Daniel Drezner is always here

Daniel Drezner is always here to mentally scar foreign policy wonks:

I may never forgive Greg Djerejian for pointing me to this Alex Beam article in the Sunday Boston Globe about what happens when policy wonks write novels with… shudder… sex scenes.

Former Kennedy School dean Joseph Nye usually writes the kind of books discussed earnestly at policy forums and perused by index-skimming colleagues killing time at university bookstores. But no more! In his just-published novel, “The Power Game” (“a taut but sensitive political thriller” — Tina Brown), Nye reaches out for a whole new audience. Here protagonist Peter Cutler, the proverbial “high State Department official,” engages in some ill-advised personal diplomacy with the alluring Alexa Byrnes, herself a policy playa at the Department of Defense. Cutler is married, albeit not to Ms. Byrnes:

Alexa led me to the bed in the middle of the enormous room and pulled me down beside her.
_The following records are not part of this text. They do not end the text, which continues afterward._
MgSnHfO4 (Imma)

MgSnHfO4 was built from MgZnHfO4 (Imma) by replacing Zn by Sn.

Method
VASP relaxed the cell in r2SCAN, with PBE PAW potentials (O, Mg, Sn_d, Hf_pv), a 520 eV cutoff, Gaussian smearing of 0.1 eV. That geometry also served for G0W0@r2SCAN (VASP). A copy was also relaxed with the machine-learned potential MACE-MPA-0.

Computing times, on virtual CPUs of a shared Intel Xeon server
Method | k-points | One run
r2SCAN (VASP) | 7×7×7 | not given
r2SCAN (GPAW) | 7×7×7 | 28 min on 8 CPUs
TASK (VASP) | 7×7×7 | not given
HSE06 (VASP) | 6×6×6 | not given
G0W0@r2SCAN (VASP) | 3×3×3 | not given
MACE-MPA-0 | n/a | under 1 s on 1 CPU
One run is the wall time to compute the 14-atom cell from scratch, at fixed geometry with those k-points, plus any analysis of its bands, orbitals and charges, which differs between methods. HSE06 (VASP) takes its exact exchange from every second k-point along each axis.

The G0W0@r2SCAN k-mesh misses a band edge, which was reached by a step of 0.65 eV along the r2SCAN bands.

Structure
The crystal is orthorhombic (Imma). Its primitive cell in fractional coordinates:
a, b, c = 6.452, 6.452, 6.452 Å; α, β, γ = 113.66°, 122.05°, 93.9°
O 0.7535 0.2357 0.5177
O 0.2465 0.7643 0.4823
O 0.218 0.2357 0.9823
O 0.782 0.7643 0.0177
O 0.7661 0.2079 0.9418
O 0.2339 0.7921 0.0582
O 0.7661 0.8243 0.5582
O 0.2339 0.1757 0.4418
Mg 0 0.5 0
Mg 0 0 0.5
Sn 0.3568 0.6068 0.75
Sn 0.6432 0.3932 0.25
Hf 0.5 0 0.5
Hf 0 0 0

Stability
At 0 K, MACE-MPA-0 finds it unstable against strain.

Properties
Band gap (eV): r2SCAN gives 1.87, G0W0@r2SCAN gives 2.75
Formation energy (eV/atom): r2SCAN gives −2.734, MACE-MPA-0 gives −2.620
Volume per atom (Å³): r2SCAN gives 13.88, MACE-MPA-0 gives 14.53
Harmonic-mean electron mass (m_e): r2SCAN gives 0.596

In r2SCAN the gap is direct; the valence edge is mainly O p and Sn s; the conduction edge is mainly Sn p and O p. evGW@r2SCAN in the program VASP has no result, as its cycles of GW didn't settle.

In4GaAl3N8 (P3m1)

The starting structure is that of AlN (P6_3mc), with 1/2 of the Al replaced by In and 1/8 of the Al replaced by Ga in one ordered arrangement.

Method
The geometry is from r2SCAN (VASP, 520 eV cutoff) under symmetry constraints. Single-point runs followed with the hybrid HSE06@PBE (GPAW). Values from PBEsol (VASP) follow a separate relaxation.

Computing times, on virtual CPUs of a shared Intel Xeon server
Method | k-points | One run
r2SCAN (VASP) | 10×10×2 | not given
PBEsol (VASP) | 10×10×2 | not given
HSE06@PBE (GPAW) | 6×6×1 | 3.9 min on 6 CPUs
One run is the wall time to compute the 16-atom cell from scratch, at fixed geometry with those k-points, plus any analysis of its bands, orbitals and charges, which differs between methods.

Structure
The crystal is trigonal (P3m1). Its primitive cell in POSCAR format:
In4GaAl3N8
1.0
3.3263 0 0
-1.6632 2.8807 0
0 0 21.8418
N Al Ga In
8 3 1 4
Direct
0.6667 0.3333 0.2222
0.3333 0.6667 0.083
0.6667 0.3333 0.4704
0.3333 0.6667 0.332
0.6667 0.3333 0.7228
0.3333 0.6667 0.5861
0.6667 0.3333 0.9728
0.3333 0.6667 0.8623
0.3333 0.6667 0.2468
0.6667 0.3333 0.887
0.3333 0.6667 0.9978
0.3333 0.6667 0.4978
0.6667 0.3333 0.1219
0.6667 0.3333 0.3707
0.6667 0.3333 0.6244
0.3333 0.6667 0.7619

Properties
Band gap (eV): r2SCAN gives 0.91, HSE06@PBE gives 1.56, PBEsol gives 0.54
Formation energy (eV/atom): r2SCAN gives −0.661, PBEsol gives −0.557
Volume per atom (Å³): r2SCAN gives 13.08, PBEsol gives 13.03
Harmonic-mean electron mass (m_e): r2SCAN gives 0.156
Harmonic-mean hole mass (m_e): r2SCAN gives 0.44

In r2SCAN the gap is direct; the valence edge is mainly N p; the conduction edge is mainly N s and In s.

Stability
At 0 K, the machine-learned potential PET-OMAD-S finds no imaginary vibration in a supercell of 64 atoms.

Crystal record: TiHg2Cu3 (P-3m1)

This crystal was derived from AuCu (P4/mmm) by replacing Au by Pd, then replacing 66.7% of the Pd by Hg in an ordered pattern, then replacing Pd by Ti.

The geometry is from r2SCAN (our DFT code, 500 eV cutoff) under symmetry constraints. Values from the hybrid HSE06 (our DFT code), PBEsol (our DFT code) and r2SCAN+SOC (our DFT code) follow a separate relaxation.

Computing times, on virtual CPUs of a shared AMD EPYC server
Method | k-points | One run
r2SCAN (our DFT code) | 9×9×7 | 37 s on 1 CPU
PBEsol (our DFT code) | 9×9×7 | 28 s on 1 CPU
mTASK (VASP) | 9×9×7 | not given
r2SCAN+SOC (our DFT code) | 9×9×7 | 76 s on 2 CPUs
HSE06 (our DFT code) | 7×7×6 | 33 s on 4 CPUs
One run is the wall time to compute the 6-atom cell from scratch, at fixed geometry with those k-points, plus any analysis of its bands, orbitals and charges, which differs between methods.

A machine-learned potential finds that this structure, once disturbed, distorts and gains at least 7 meV per atom. HSE06 tends to make a metal's bands too wide and its moments too large, so a GGA is often nearer to measurement. The density of states is a broadened average over interpolated bands, and can be 20% or more from the value at the Fermi level itself.

data_TiHg2Cu3
_symmetry_space_group_name_H-M 'P-3m1'
_symmetry_Int_Tables_number 164
_cell_length_a 4.404
_cell_length_b 4.404
_cell_length_c 5.459
_cell_angle_alpha 90
_cell_angle_beta 90
_cell_angle_gamma 120
loop_
_atom_site_label
_atom_site_fract_x
_atom_site_fract_y
_atom_site_fract_z
Cu1 0 0 0
Cu2 0.6667 0.3333 0.3214
Hg1 0.3333 0.6667 0.1896
Ti1 0 0 0.5

Property | r2SCAN | HSE06 | PBEsol | r2SCAN+SOC
Formation energy (eV/atom) | 0.109 | 0.070 | 0.050 | 0.059
Volume per atom (Å³) | 15.28 | 15.46 | 14.96 | 15.20
Bulk modulus (GPa) | n/a | 115 | 129 | n/a
Density of states at E_F (states/eV per atom) | 0.58 | 0.33 | 0.62 | 0.60
Shear modulus (GPa) | n/a | n/a | 26 | n/a
Debye temperature from elasticity (K) | n/a | n/a | 204 | n/a

It has no band gap in r2SCAN, and the states at the Fermi level are mainly Ti d. It has none in HSE06 either.

At 0 K, r2SCAN finds no imaginary vibration at the zone centre, though the machine-learned potential PET-OMat-S finds it unstable, with imaginary vibration in a supercell of 48 atoms (down to 26i cm⁻¹). In r2SCAN it is unstable against its elements.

Crystal record: Na3CdNi2F9 (P4/mmm)

The starting structure is that of K3MgCu2F9 (P4/mmm), with Cu replaced by Ni, Mg replaced by Cd, and K replaced by Na.

VASP relaxed the atoms and the lattice in PBE+U, with PBE PAW potentials (F, Na_pv, Ni_pv, Cd), a 520 eV cutoff, Gaussian smearing of 0.05 eV, U = 6.2 eV on Ni d and 6×6×2 k-points along the computed cell's own vectors. r2SCAN was run once at that geometry, with no U, from the same starting spins. The spins are collinear and spin–orbit coupling is left out, so no moment has an orbital part. An atom's moment is the part within a sphere round it, so the atoms' moments needn't add up to the cell's. In a test, such moments on V to Ni lay typically 0.2 to 0.4 μB from measured ordered moments. In a test, a search of spin orders like the one below ended with antiparallel spins for three in four known antiferromagnets, and with parallel ones for seven in eight ferromagnets.

Computing times, on virtual CPUs of a shared Intel Xeon server
Method | k-points | Work | Runs | Total CPU time
PBE+U (VASP) | 6×6×2 | 1 cell of 15 atoms, relaxed | 5 | 57 min
r2SCAN (VASP) | 6×6×2 | 1 cell of 15 atoms, fixed geometry | 1 | 55 min
A total includes any relaxation, mostly from another method's geometry, and further runs for band edges, spin states, other properties or references, whose cells and meshes can differ.

A machine-learned potential finds that the relaxed structure, once disturbed, distorts and gains about 72 meV per atom or more. The PBE+U formation energy is against the pure elements, each relaxed by the same method but with no U on Ni. It includes the fitted corrections of Wang et al. (2021) that the Materials Project uses: −0.462 eV for each F and −2.541 eV for each Ni. In a test on known compounds, such values lay typically 0.05 eV per atom from measured enthalpies, and over 0.18 in one case of ten. It doesn't show whether the crystal is stable against other compounds.

The crystal is tetragonal (P4/mmm). Its 15-atom cell in POSCAR format:
Na3CdNi2F9
1.0
4.1671 0 0
0 4.1671 0
0 0 12.4574
F Na Ni Cd
9 3 2 1
Direct
0.5 0 0
0.5 0 0.3434
0.5 0 0.6566
0.5 0.5 0.8133
0.5 0.5 0.1867
0.5 0.5 0.5
0 0.5 0
0 0.5 0.3434
0 0.5 0.6566
0 0 0.8003
0 0 0.1997
0 0 0.5
0.5 0.5 0.3424
0.5 0.5 0.6576
0.5 0.5 0

Spin moments in μB, in the same order of atoms:
PBE+U: 0.00 0.04 −0.04 −0.02 0.02 0.00 0.00 0.04 −0.04 0.00 0.00 0.00 1.85 −1.85 0.00
r2SCAN: 0.00 0.06 −0.06 −0.04 0.04 0.00 0.00 0.06 −0.06 0.00 0.00 0.00 1.77 −1.77 0.00

Net spin moment of the 15-atom cell: PBE+U gives 0.00 μB, r2SCAN gives 0.00 μB
Formation energy: PBE+U gives −2.523 eV/atom
Volume: PBE+U gives 14.42 Å³ per atom

In PBE+U the state given has antiparallel spins that cancel, and a gap at the computed k-points. Its spins started with sizes of 3 μB on Ni. The crystal was first relaxed from a start with parallel spins, and one other pattern of signs was then tried at that geometry. That lay 8 meV per atom of Ni below the first state, so it was relaxed in its turn and is the one given. The first had parallel spins, with a net moment of 4.00 μB for this cell. So small a difference leaves the true order open. The relaxation kept the symmetry of the atoms and their starting spins. Any distortions of under 0.02 Å were then averaged out.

I kissed her breasts and ran my hand between her thighs. She gripped my shoulders tightly. Unlike the first time I made love to Alexa, when the ecstasy had been eroded by a sense of anxiety and uncertainty, I was sucked into this moment as quickly and completely as if I had placed my feet in quicksand. Memories from years ago blended with intense physical excitement in a driving, pounding torrent of passion.

As Dan gleefully points out, this is the man who pioneered the terms, and theories, of “hard” and “soft” power. All I can say is that I can never read Foreign Affairs the same way again.